Why Isn't Anyone Researching Internet Porn?
LONDON —With the media awash with daily commentary on — and concerns about — Internet porn, the Independent asked: Why isn’t there research to lend weight to the (often conflicting) claims being made?
Its piece finds no definitive conclusion, but instead seeks to raise awareness about consistent academic negligence.
“With public fear around such a highly moralized subject, there is a real danger of the debate being dominated by the loudest voices with the evidence either being ignored or worse, misrepresented, to bolster arguments by both sides,” author Robin Bisson wrote.
The article comes in the wake of several U.K.-specific major mainstream porn mentions, including David Cameron’s recent directive to ISPs to institute default “family friendly” filters and the emphasis on the fact that the murderers Mark Bridger and Stuart Hazell were habitual porn watchers.
While there has been little dispute about the increased prevalence of porn in people’s lives via the Internet — and many studies to back up the common sense supposition — interpretation has been far more varied.

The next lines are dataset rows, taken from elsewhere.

Calculated properties

| Formula | Symmetry | Method | Result |
|---|---|---|---|
| Mg4NbPt5 | P4/mmm | DFT (r2SCAN) | interband ε2 (3 eV) 12; interband ε2 (5 eV) 6.8 |
| LaNi2Ge3 | I4/mmm | DFT (r2SCAN) | interband ε2 (0.5 eV) 67; interband ε2 (0.75 eV) 49; interband ε2 (1 eV) 31; interband ε2 (1.25 eV) 22; interband ε2 (1.5 eV) 19; interband ε2 (2 eV) 13 |
| hexagonal PdCrP | P-62m, no. 189 | DFT (r2SCAN) | interband ε2 (3 eV) 13; interband ε2 (5 eV) 6.9 |
| rhombohedral Ni7Ba3B2 | R-3m, no. 166 | DFT (r2SCAN) | interband ε2 (0.5 eV) 69; interband ε2 (0.75 eV) 36; interband ε2 (1 eV) 25; interband ε2 (1.25 eV) 21; interband ε2 (1.5 eV) 23; interband ε2 (2 eV) 20 |
| La6Ge3I5 | C2/m | r²SCAN+rVV10 | interband ε2 (3 eV) 5.6; interband ε2 (5 eV) 6.9 |
| Mg4In3Al | P4/mmm | DFT (r2SCAN) | interband ε2 (0.5 eV) 120; interband ε2 (0.75 eV) 63; interband ε2 (1 eV) 22; interband ε2 (1.25 eV) 11; interband ε2 (1.5 eV) 7.0; interband ε2 (2 eV) 26 |
| LaAgZnAl | F-43m | DFT (r2SCAN) | interband ε2 (0.5 eV) 1.8; interband ε2 (0.75 eV) 6.2; interband ε2 (1 eV) 11; interband ε2 (1.25 eV) 34; interband ε2 (1.5 eV) 44; interband ε2 (2 eV) 19 |
| tetragonal ZnFeZr2 | P4/mmm, no. 123 | DFT (r2SCAN) | interband ε2 (3 eV) 17; interband ε2 (5 eV) 7.0 |
| hexagonal AlRhTi | P6_3/mmc, no. 194 | DFT (r2SCAN) | interband ε2 (0.5 eV) 67; interband ε2 (0.75 eV) 81; interband ε2 (1 eV) 51; interband ε2 (1.25 eV) 34; interband ε2 (1.5 eV) 28; interband ε2 (2 eV) 24 |
| trigonal SnInNi4Ba2 | P-3m1, no. 164 | DFT (r2SCAN) | interband ε2 (3 eV) 6.0; interband ε2 (5 eV) 4.3 |
| orthorhombic Zn2PdLaSi | Imm2, no. 44 | DFT (r2SCAN) | interband ε2 (0.5 eV) 29; interband ε2 (0.75 eV) 36; interband ε2 (1 eV) 31; interband ε2 (1.25 eV) 25; interband ε2 (1.5 eV) 24; interband ε2 (2 eV) 14 |
| monoclinic In3Ir2La3 | C2/m, no. 12 | DFT (r2SCAN) | interband ε2 (0.5 eV) 55; interband ε2 (0.75 eV) 37; interband ε2 (1 eV) 32; interband ε2 (1.25 eV) 27; interband ε2 (1.5 eV) 25; interband ε2 (2 eV) 19 |
| hexagonal NiWP2 | P6_3/mmc, no. 194 | DFT (r2SCAN) | interband ε2 (0.5 eV) 29; interband ε2 (0.75 eV) 33; interband ε2 (1 eV) 25; interband ε2 (1.25 eV) 20; interband ε2 (1.5 eV) 17; interband ε2 (2 eV) 17 |
| cubic PtRhMg2 | Fm-3m, no. 225 | DFT (r2SCAN) | interband ε2 (3 eV) 9.7; interband ε2 (5 eV) 5.6 |
| CaY2Al | Immm | DFT (r2SCAN) | interband ε2 (0.5 eV) 58; interband ε2 (0.75 eV) 42; interband ε2 (1 eV) 31; interband ε2 (1.25 eV) 20; interband ε2 (1.5 eV) 17; interband ε2 (2 eV) 15 |
| tetragonal CuEuOSe | P4/nmm, no. 129 | DFT (r2SCAN) | interband ε2 (3 eV) 0.78; interband ε2 (5 eV) 7.3 |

“People have made equally reasonable hypotheses that the availability of online porn may help explain falling rates of violent sex crimes,” Bisson writes as a counterpoint to the notion that more porn is always a bad thing. “We don’t have to wait for the science before making decisions about what young people can access. Surely we should wait for the science to prove hypotheses about what impact that access has.”